Since I’ve had some free time recently, I revisited the papers and technical notes I collected when I first started doing UAV research. I reorganized them systematically and also built my own mind map.

When reading papers and running open-source code, notes are often very fragmented. This time, I tried to take a higher-level view and reconnect them around method paradigms, classic tasks, platform design, and the underlying tech stack, as a quick-reference handbook for research and engineering.

Data-driven vs Model-based#

In the UAV field, data-driven methods and model-based/modular methods each have strengths in different tasks, and they are still competing head-to-head. They are not an either-or choice; rather, each fits different levels of task difficulty.

Why are traditional modular approaches still so strong? Mainly because UAV dynamics models (especially for quadrotors) are not only relatively simple in engineering practice, but also easy to calibrate in the real world. In addition, most UAV tasks are about “moving through the environment” rather than “creating strong physical interaction”. With mature state machines, trajectory planning, and low-level control optimization, you can already achieve excellent flight performance. Most commercial drones we see day to day are still built on this foundation.

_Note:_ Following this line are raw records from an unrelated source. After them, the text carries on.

DFT results

Task: estimate the the RPA on the volume (on r2SCAN's orbitals) result for monoclinic lithium hexahydroxostannate (Li2Sn(OH)6) [No. 14].
Answer: RPA equilibrium volume 8.48 Å3/atom

Task: estimate the the RPA on the volume (on r2SCAN's orbitals) result for ZrB [R-3m].
Answer: RPA equilibrium volume 13.71 Å3/atom

Q: What does the RPA on the volume (on r2SCAN's orbitals) give for Y3GaO6 [Cmc21]?
A: The RPA equilibrium volume is 13.15 Å3/atom.

Q: What does the RPA on the volume (on r2SCAN's orbitals) give for monoclinic Ag3P11 [No. 8]?
A: The RPA equilibrium volume is 20.35 Å3/atom.
In experiments on Ag3P11 (Cm), the volume is 20.31 Å³/atom (diffraction).

Task: estimate the the RPA on the volume (on r2SCAN's orbitals) result for monoclinic Th2C2Se [No. 15].
Answer: RPA equilibrium volume 19.79 Å3/atom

Where does end-to-end learning win? Traditional pipelines rely on very accurate state estimation and perception modeling. But on small platforms, constrained by compute, payload, and sensor noise, the whole pipeline is often pushed to its limits. In such cases, learning-based methods (especially using reinforcement learning for perception-driven agile flight) can bypass cumbersome explicit mapping and state derivation, showing reaction speed and robustness beyond the traditional route.

Simulators for UAV RL#

For deep learning/reinforcement learning, a good simulator is essential. In the UAV domain, a few high-frequency “productivity tools” show up again and again:

  • AirSim: Based on Unreal Engine (UE4/UE5). Great visuals and very realistic dynamics. However, making low-level changes has a relatively high barrier, and the runtime frame rate is a bit low for large-scale RL training.
  • Flightmare: The main feature is speed, very suitable for RL tasks that require massive data sampling.
  • AerialGym: A class of environment wrappers highly customized for reinforcement learning, especially popular in Sim2Real (simulation-to-reality transfer) research.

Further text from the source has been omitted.